7. The Waste Paper Bin- Replaced by a recycle bin, but the concept lives on. Will people ever quit printing agendas or sending junk mail?

8. Shredders- Moving off-site for the most part. If we could get people to quit printing sensitive material, they might die off.

9. Mobile water coolers- People need water coolers and coffee machines to hang out and get creative in the work environment. The nature of the beast may change, but it will still be around.

10. Desktop hard drives- Something has to hold the operating system in the computer, and I do not see how we can get around it. I also sleep better knowing my data exists in the cloud, on my desktop hard drive, and on my laptop hard drive. Oh, and the desktop hard drive gets backed up to a terabyte pocket drive daily. Overkill? Perhaps; but I think we can all remember data on servers disappearing suddenly.

Of course, I remember the February 1 episode of RadioLab on NPR: Tools Never Die. (Click to listen to the full story). Basically, no technology, no matter how obsolete, cannot be obtained today. Whether hobbyists, Amish, or third-world, everything can still be purchased.

So don't trash your CD player yet. But share your thoughts below - will any of these (or perhaps other) office items be around in 10 years?

7 responses so far

  • Bob O'H says:

    Today I printed something out, and then wanted to cut each sheet in half. I didn't have any scissors in the office, so I decided to use the 30cm ruler and a nice sharp fold trick. I folded the sheets and only then realised I didn't have a ruler.

    *sigh* the things we miss.

    I suspect memory sticks and hard drives will be around, in one form or another. I doubt we'll all be permanently on the cloud, so they'll have a use. I can't see the waste paper bin going, either, except in philosophy departments.

    • WhizBANG! says:

      My office is stocked with scissors, a rotary paper cutter, a 15" metal ruler, and exacto knives.

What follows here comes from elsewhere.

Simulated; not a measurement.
{"formula": "FePd2Au", "space_group": "P4/mmm", "property": "orbital make-up of the electronic states", "method": {"name": "r²SCAN, with Löwdin's projections of the states", "program": "our DFT code", "known_error": "In our tests on 61 crystals, our DFT code and VASP agreed within 0.05 eV on a centre and 1 point on a share nine times in ten, but another choice of orbitals often changes a share by 10 to 60% of itself, and typically moves a centre by 0.1 eV, or by 0.3 for an early metal's d and 0.7 for a metal's p."}, "notes": ["Our DFT code projects the states on free atoms' orbitals, made orthogonal by Löwdin's method, and our own script averages over energy, so counts and shares are approximate.", "A shell's centre is the mean energy of the middle 80% of its filled states, over all its element's atoms, and its marks are the means around their 10% and 90% points. Its count includes its share of the bonds, so a formally empty shell has one too.", "Energies are from the Fermi level, and states are counted down to −12 eV. A shell may have gaps between its marks, so its centre is a mean and needn't be a level. Weight in a distant band can pull a mark far out, and the centre too.", "Densities of states are of both spins, and are converged to about 5%, except beside narrow peaks and in dips. Those at the Fermi level are averaged over about 0.1 eV, so beside a steep edge they take in its tail.", "The rest of the states lies in shells that aren't named, such as most elements' outer s, or in no orbital, as between the atoms. Most metals' empty p shells aren't projected on, so their neighbours' counts and shares take in part of that weight.", "These states are calculated without spin–orbit coupling, which would split Au 5d.", "The remaining notes are on the crystal's structure and ground state.", "r²SCAN puts the magnetic metals Cr, Fe and Co too low in energy beside many of their compounds, so one that has been made can seem unstable, most of all where that element is among its competing phases.", "r²SCAN can give a metal moments that are too large, or that the real one lacks, and can choose the wrong order."], "structure": {"cell": {"a": 3.984, "c": 3.791}, "sites": [["Fe", "1a", 0, 0, 0], ["Pd", "2e", 0, 0.5, 0.5], ["Au", "1c", 0.5, 0.5, 0]], "relaxed_in": "r²SCAN", "starting_structure": "a calculated one from the Alexandria database"}, "values": {"filled_shells": {"Fe 3d": {"electrons_per_atom": 6.4, "centre_eV": -3.94, "lower_mark_eV": -5.8, "upper_mark_eV": -1.1}, "Pd 4d": {"electrons_per_atom": 9.4, "centre_eV": -2.84, "lower_mark_eV": -5.4, "upper_mark_eV": -1.1}, "Au 5d": {"electrons_per_atom": 9.7, "centre_eV": -4.74, "lower_mark_eV": -6.1, "upper_mark_eV": -2.0}}, "states_at_the_fermi_level_per_eV_per_atom": 0.32, "mean_states_per_eV_per_atom_in_ranges_from_the_fermi_level": {"−1.5 to 0 eV": 0.84, "−0.3 to 0 eV": 0.39, "0 to 0.3 eV": 0.36, "0 to 1.5 eV": 0.79}, "shares_at_the_fermi_level_percent": {"Fe 3d": 57, "Pd 4d": 20, "Au 5d": 3, "the rest": 20}, "states_at_the_fermi_level_per_eV_per_atom_of_its_element": {"Fe 3d": 0.73, "Pd 4d": 0.13, "Au 5d": 0.035}}, "ground_state": {"method": "r²SCAN", "program": "our DFT code", "energy_above_hull_meV_per_atom": 23, "magnetic_order": "antiferromagnetic"}, "notes_on_the_results": {"notes": ["Within 1.5 eV of the Fermi level the density of states, per eV and atom and averaged over about 0.1 eV, is highest (1.85) at +0.65 eV. It stays above half of that from +0.48 to +0.83 eV. Within 1.5 eV of the Fermi level it is lowest (0.32) at the Fermi level.", "The remaining notes are on the crystal's structure and ground state.", "The crystal lies 23 meV per atom above another structure of this formula, one from OQMD in space group P4/mmm too but with its atoms arranged differently."]}, "run_times": {"this_property": ["Our DFT code, r²SCAN single point with density of states (8 atoms, 405 k-points, 2,601-point k-mesh for the density of states, spin-polarised): 31 s on 16 vCPUs (AMD EPYC)."]}}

A whole bunch of free memory sticks litter my desk, because it's good to have your stuff on one in case the network connection for your talk isn't functioning.

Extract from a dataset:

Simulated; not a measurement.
{"material": "Zr₂Si on c-BN(001)", "family": "contacts to nitride semiconductors", "design": {"semiconductor": "c-BN", "face": "(001)", "contact": "Zr2Si"}, "name": "Zr₂Si on c-BN(001)", "semiconductor": "c-BN", "semiconductor_face": "(001)", "contact": "Zr2Si", "contact_structure": "relaxed from COD 2310931", "contact_space_group": "I4/mcm", "spin": "none, so any magnetic order is left out", "terminating_element": null, "segregated_element": null, "method": "Periodic cells of alternating semiconductor and contact, each with two interfaces and its own orientation of the contact, which takes the strain. The learned potential PET-MAD chose each cell's endings and arrangement. Our DFT code then relaxed all but the semiconductor's middle in r²SCAN (PAW, 480 eV). A barrier joins r²SCAN's Fermi level to the bulk's HSE06 band edges through the electrostatic potential in that middle, with spin–orbit coupling in the valence edge. It and the interface energy are means of the cell's two interfaces. The interface energy is against the bulk semiconductor and the strained contact, whose strain energy is the learned potential's, at the chemical potentials given, which are in the middle of any range that is left free, and against the pure element for any added atoms. That with no reservoir has each cell at the potentials that favour it least, of those that the two crystals allow. A relaxation has settled once its forces are under 0.12 eV/Å and the next step promises under 0.03 eV, or once they are under 0.35 eV/Å and two steps have gained under 0.03 eV.", "check_against_measurements": {"summary": "This method failed its comparison with measurements on such contacts. Against published electron barriers of 13 contacts on GaN and AlN, it was 1.16 eV off (root mean square), though studies of n-type and p-type layers differ by more than that among themselves. Within one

      I just don't see most of this stuff going away.

    • Peggy says:

      I've been playing with trying to "live in the cloud" and I don't think the technology is quite yet developed to the point I could ditch my hard drive.

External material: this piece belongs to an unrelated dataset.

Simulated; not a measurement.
{"formula": "TiRuRh2", "space_group": "P4/mmm", "property": "band gap", "method": {"name": "HSE06, without phonons or spin–orbit coupling", "program": "dft", "known_error": "In our tests HSE06 closed several narrow gaps, of up to 0.3 eV, and an optical one of 0.75 eV. A zero can also be false where the real crystal has a lower symmetry."}, "structure": {"cell": {"a": 3.826, "c": 3.813}, "sites": [["Ti", "1a", 0, 0, 0], ["Ru", "1c", 0.5, 0.5, 0], ["Rh", "2e", 0, 0.5, 0.5]], "relaxed_in": "r²SCAN", "starting_structure": "a calculated one from the Alexandria database"}, "values": {"band_gap_eV": 0.0}, "ground_state": {"method": "r²SCAN", "program": "dft", "energy_above_hull_meV_per_atom": 80, "band_gap_eV": 0.0, "magnetic_order": "none"}, "run_times": {"this_property": ["HSE06 single point with band energies (4 atoms, 250 k-points, bands at 4 k-points): 12 s on 16 vCPUs (AMD EPYC)."]}}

      And I can't imagine not having a back up important documents in a physically different location than the original - especially true when "cloud living" means storing documents on someone else's servers.

  • physioprof says:

    I haven't used a floppy disk in years, although I do have piles of them in my fucken office.

    • WhizBANG! says:

      I found one in a drawer the other day with data from one of my spouse's published studies on it. He said to keep it, but I have no idea where the hell we would find a drive to read it on!

  • Bashir says:

    3. I haven't seen one of those since the 80s.

    5. They aren't leaving, just moving to other machines.

    6. I don't see this leaving too soon. Sometimes there needs to be a lab phone.

    9. What, people will stop drinking water?